Another could be the football game. We react by pointing waving our arms when our team did not score. A child could display this by waving their arms and pointing when they cannot do something they want. Is this defiance or their way of expressing their needs and emotions?
Group 2: The Babblers; take a moment and think of a time when you were trying to explain something to someone but you needed to not use gestures due to your surroundings, such as a restaurant or maybe your voice inflection is enough to express the context of your thoughts.
For many children our modeling of these behaviors is too complex for them to understand. We need to remember the route it takes for us to process the spoken word. They do not have these skills at this point and they appear to tune you out.
An example could be you are in the grocery store and your child wants a certain cereal. We talk to them in a low voice and tell them no. They revert and hear the word no and not reason behind it. They become “The Mime” and the behavioral outbursts begin.
Another example could be we try to explain something to them. It appears that they are “tuning us out” when in reality they do not have the attending skills needed to hear you.
Group 3: The Boundary Breaker; take a moment and think of a time when you watching a speaker or a TV show. Did you find that you were memorized by their movements, voice inflections, and words that they are using? We depend on different modes of understanding what is being portrayed. We have the ability to read the body language, to interpret the meaning, and listen to the voice inflections in the words, process what they mean, and combined all three to understand the meaning of the topic.
Sit back for a moment and think of a situation that a child on the spectrum might have encountered. What happened? Did they attempt to process the fragmented pieces of this type of communication? What were their reactions? We need to remember that the three, four, and sometimes even five steps needed to understand the speaker can be over stimulating to the child and causes disruption in their ability to cope in certain situations. They then utilize either the “Mime” or the “Babbler” to communicate to you what they are feeling.
What Can We Do?
- Be fully aware of our own body language communication style, and note that children will model this most times when trying to communicate with us.
- Be aware of how our body language can be viewed by the children, and ways they may interpret it.
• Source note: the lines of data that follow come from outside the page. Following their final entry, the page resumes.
MoRe2Os [Pmm2]; DFT-r2SCAN; TD-DFT reflectivity R at λ = 58.4 nm: 47.0 %; TD-DFT reflectivity R at λ = 30.4 nm: 0.64 %; attenuation length at a wavelength of 58.4 nm from time-dependent DFT: 4.1 nm; attenuation length at a wavelength of 30.4 nm from time-dependent DFT: 15.9 nm
Ti$_5$Ge$_2$N$_8$ [R$\bar{3}$m, no. 166]; DFT-r2SCAN; ratio of the two largest principal plasma energies (smaller/larger): 1; flat-surface solar absorptance: 58 %; visible light transmittance of a film 10 nm thick: 52 %; plasmonic quality factor −ε$_1$/ε$_2$ at 800 nm: 0.00; optical reflectivity at a wavelength of 800 nm: 46 %; polarization-dependent reflectance difference (800 nm): 20 points
ZnBe$_3$Se$_4$ [P$\bar{4}$m2, no. 115], carriers: holes; PBEsol, with HSE06's band energies; relative contribution of acoustic modes to the resistivity of holes, to the nearest 5%: 5 %; HSE06 valence-band density-of-states mass: 0.52 m0
CaTmS2 [Fd-3m]; r2SCAN, for the best-conducting or the mean polarisation; first plasmon energy E$_p$ (best-conducting or mean polarisation): 2.26 eV
PbAl$_2$S$_4$ [Cccm, no. 66]; Meep, on r2SCAN with the gap of HSE06; flat-lens zone efficiency at λ = 532 nm: 66 %
Li2Ca4SbAsO2 [P4/mmm], carriers: both; HSE06 with spin-orbit coupling where it matters, at 300 K; density of states effective mass for electrons m$_{de}$ with the HSE06 hybrid functional: 0.26 m0; m*$_{DOS}$,h (HSE06): 0.32 m0
CsHoCoSe$_3$ [Cmcm, no. 63]; DFT-HSE06 (remark: 4f levels left out); calculated energy band gap: 2.18 eV
HfTi2GeO8 [C2]; DFT-r2SCAN; highest piezoelectric coupling k² for thickness-longitudinal vibration: 3.0 %; piezoelectric charge coefficient d$_{33}$ along the direction of its maximum: 10.0 pC/N; maximum longitudinal piezoelectric stress coefficient: 1.66 C m⁻²; largest transverse piezoelectric stress coefficient e$_{31}$,f of a film clamped in plane: 1.46 C m⁻²; maximum longitudinal piezoelectric voltage coefficient: 53.0 mV m/N; max. harvester FoM e$_{31}$,f²/ε: 12.2 GPa
Au$_6$Sn$_7$Si$_3$P$_{12}$ [Cmm2, no. 35]; r2SCAN+rVV10; E$_f$: -0.10 eV atom⁻¹
MgTiB$_4$ [Pmmm, no. 47]; DFT-r2SCAN; mean atomic volume: 8.9 Å^3/atom
KNa$_3$Ca$_2$Si$_2$S$_8$ [P2, no. 3], temperature: 300; DFT-r2SCAN; lattice thermal conductivity along the c axis at 300 K (BTE, r2SCAN): 0.84 W/m·K
In5S6 [P-3m1]; DFT-r2SCAN; E$_f$: -0.70 eV atom⁻¹ [expt.: In5S6 (phase not stated): formation enthalpy -185 kcal/mol (298 K)]
InZrI$_3$ [P$\bar{3}$1m, no. 162]; DFT-r2SCAN; high-frequency dielectric constant ε$_∞$ (r2SCAN): 6.60
B$_6$TeO$_{12}$ [P6, no. 168], (11$\bar{2}$0) slab; DFT-r2SCAN; VBM depth below vacuum: 7.42 eV
Hf2Zr2CN3 [R-3m]; DFT-r2SCAN; ratio of the two largest principal plasma energies (smaller/larger): 1; flat-surface solar absorptance: 23 %; visible light transmittance of a film 10 nm thick: 76 %; plasmonic quality factor −ε$_1$/ε$_2$ at 532 nm: 2.03; optical reflectivity at a wavelength of 532 nm: 69 %; polarization-dependent reflectance difference (532 nm): 8 points
chalcopyrite ZnGeSb$_2$; DFT-HSE06; E$_f$: -0.07 eV atom⁻¹
rhombohedral perovskite lanthanum aluminium oxide; an optimally tuned hybrid with spin-orbit coupling; calculated energy band gap: 6.09 eV [expt.: band gap 5.6 eV (single crystal, optical measurement)]
Cs2LiTaO4 [Pca21]; PBE0; mean atomic volume: 19.8 Å^3/atom
BaLaSbSe [R3m, no. 160]; DFT-HSE06; calculated energy band gap: 0.76 eV
Lu$_7$BiMo$_4$O$_{24}$ [P1, no. 1], (100) slab; r2SCAN+U; surface energy σ: 0.94 J m⁻²
ScZrN [P$\bar{6}$m2, no. 187]; r2SCAN+rVV10, from the optical spectrum; ω$_p$,intra: 2.19 eV
CoOs$_2$As$_6$ [P$\bar{1}$, no. 2], gap: HSE06, wavelength: 248, thickness: 500; r2SCAN with independent particles and HSE06's gap; variation of the optical absorption onset with polarisation: 0.14 eV; abs. coeff. (248 nm): 165.49 per μm; maximum theoretical power conversion efficiency (PCE) of a solar absorber layer 500 nm thick: 24.5 %; ion-clamped dielectric constant within the independent-particle approximation (IPA): 18.38
ZnInGa$_2$ [P4$_2$/mnm, no. 136]; DFT-r2SCAN; ρ: 6.18 g cm⁻³; cohesive energy (E$_{coh}$): 2.23 eV atom⁻¹; density of states at the Fermi level: 0.267 per eV per atom
Mg$_2$Cr$_3$VO$_8$ [R$\bar{3}$m, no. 166]; r2SCAN+U; rigidity modulus: 73 GPa; E-modulus: 194 GPa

- When the child is having a meltdown look at the context of the social situation and which style of communication the child is reacting too.
- Utilize this information and react to the social stimuli and not to the behavior.
- Remove them, allow them time to process the social stimuli, then reintroduce them into the situation again.
- Help the child by addressing the situation in a manner of communication you know will calm them.
- As the child matures help them address their modes of communication and utilize these to teach self regulation skills.